Today I woke up feeling a bit foolish for being so quick to post my little breakdown so publically yesterday...

But you know when you're in that moment, when everything is right on top of you and you feel that you can't cope and you just don't care who knows about it? 

Well, that's how I felt.

This morning I woke up wishing I'd taken some time to calm down before reacting - and wishing I hadn't allowed everybody to see me so vulnerable.

But then I saw the comments left on my Facebook page - some from readers of this blog and some from people who'd never seen it before.

The private messages to my Blogs facebook page from people who've never met me but know me from here - wanting to offer their support and their kindness.

The emails from people who took the time to seek out my contact address and send me their words of encouragement or their own stories of struggles they have had or still have.

The messages to my personal Facebook page from so many people - some old school friends, some ex work colleagues, some blogging & online friends I've never met in reality but who probably know more about me than most people who have.

The comments left on my blog posts - offering support, advice, and words of kindness.

The tweets sent showing solidarity and outrage at the harshness of trolls.

The Instagram comments of support and friendship.

All of these people - who were kind enough to take time out of their days to contact me in whichever way they could - have shown me that there is FAR more good out there than bad.

I imagined it in my mind as a wall of negativity that was just too high for me to even see over let alone get past - and, as cheesy as I know it sounds!, each comment or message was like a stepping stone - each one taking me higher until I eventually felt that wall wasn't too high to see over anymore, and that maybe I could even get over that wall completely in time.

Things are certainly feeling tough at the moment - as Jon so eloquently put it when we chatted about it all last night - right now I'm in the thick of the fog so it seems that every silver lining has a cloud and the light at the end of the tunnel is a train!
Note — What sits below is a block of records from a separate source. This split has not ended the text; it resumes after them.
DFT results

titanium monosilicide (Pnma, orthorhombic), F at a vacancy trap on the Si sublattice | r2SCAN+rVV10 on rescaled r2SCAN geometries (remark: not checked against measurements) | log10 of the vacancy concentration per host atom required to trap 50% of the F at 100 °C: -49.5 | log10 of the vacancy concentration per host atom required to trap 50% of the F at 400 °C: -27.8 | log10 of the vacancy concentration per host atom required to trap 50% of the F at 800 °C: -17.7
titanium aluminide (P4/mmm, tetragonal), F at a vacancy trap on the Al sublattice | PBEsol on rescaled r2SCAN geometries (remark: not checked against measurements; run without spin, though r2SCAN would give the crystal moments) | log10 of the vacancy concentration per host atom required to trap 50% of the F at 100 °C: -27.2 | log10 of the vacancy concentration per host atom required to trap 50% of the F at 400 °C: -15.3 | log10 of the vacancy concentration per host atom required to trap 50% of the F at 800 °C: -9.8
nickel monosilicide (Pnma, orthorhombic), F at a vacancy trap on the Ni sublattice | r2SCAN+rVV10 on rescaled r2SCAN geometries (remark: not checked against measurements) | log10 of the vacancy concentration per host atom required to trap 50% of the F at 100 °C: -26.2 | log10 of the vacancy concentration per host atom required to trap 50% of the F at 400 °C: -14.6 | log10 of the vacancy concentration per host atom required to trap 50% of the F at 800 °C: -9.3
titanium disilicide (Fddd, orthorhombic), F at a vacancy trap on the Ti sublattice | PBEsol on rescaled r2SCAN geometries (remark: not checked against measurements) | log10 of the vacancy concentration per host atom required to trap 50% of the F at 100 °C: -26.4 | log10 of the vacancy concentration per host atom required to trap 50% of the F at 400 °C: -14.8 | log10 of the vacancy concentration per host atom required to trap 50% of the F at 800 °C: -9.5
tantalum monocarbide (Fm3̄m, cubic), F at a vacancy trap on the C sublattice | r2SCAN+rVV10 on rescaled r2SCAN geometries (remark: not checked against measurements) | log10 of the vacancy concentration per host atom required to trap 50% of the F at 100 °C: -65.6 | log10 of the vacancy concentration per host atom required to trap 50% of the F at 400 °C: -36.2 | log10 of the vacancy concentration per host atom required to trap 50% of the F at 800 °C: -22.6
CoSi (P213), F trapped at a vacancy of Co | r²SCAN (remark: not checked against measurements) | log10 of the vacancy concentration per host atom required to trap 50% of the F at 100 °C: -40.0 | log10 of the vacancy concentration per host atom required to trap 50% of the F at 400 °C: -22.5 | log10 of the vacancy concentration per host atom required to trap 50% of the F at 800 °C: -14.4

I feel that I can't see the woods for the trees.

But I feel stronger now, thanks to the GOOD people out there who have reached out their hand to help me back up.

And it makes me feel that the negative people are so very insignificant.

As Jon said to me - it would be a real shame to end this blog, which I've worked so hard on for so long, on a negative note. To allow cruel people to win.

So even if it's not something I feel up to doing anymore in the long term, I shouldn't stop it right now with this sad and negative ending. 

So I'll take a little break while I have some posts scheduled in - we have a little holiday to go on this week and the timing couldn't be more perfect! I really am looking forward to the break and the change of scenery - and when I come back, Jon will take over moderating the comments for a while and deleting any harsh ones before I see them which I think will help.

A lovely lady called Angela emailed me last night and she quoted Legally Blonde to me, which is just perfect as I love that film!, and the quote really struck a chord with me:

Pretty simple, but it's true ... because do you know what? 

This ISN'T me. 

Not to let bullies get the better of me like this - I've dealt with plenty of them over the years and at the end of the day, they're to be pitied.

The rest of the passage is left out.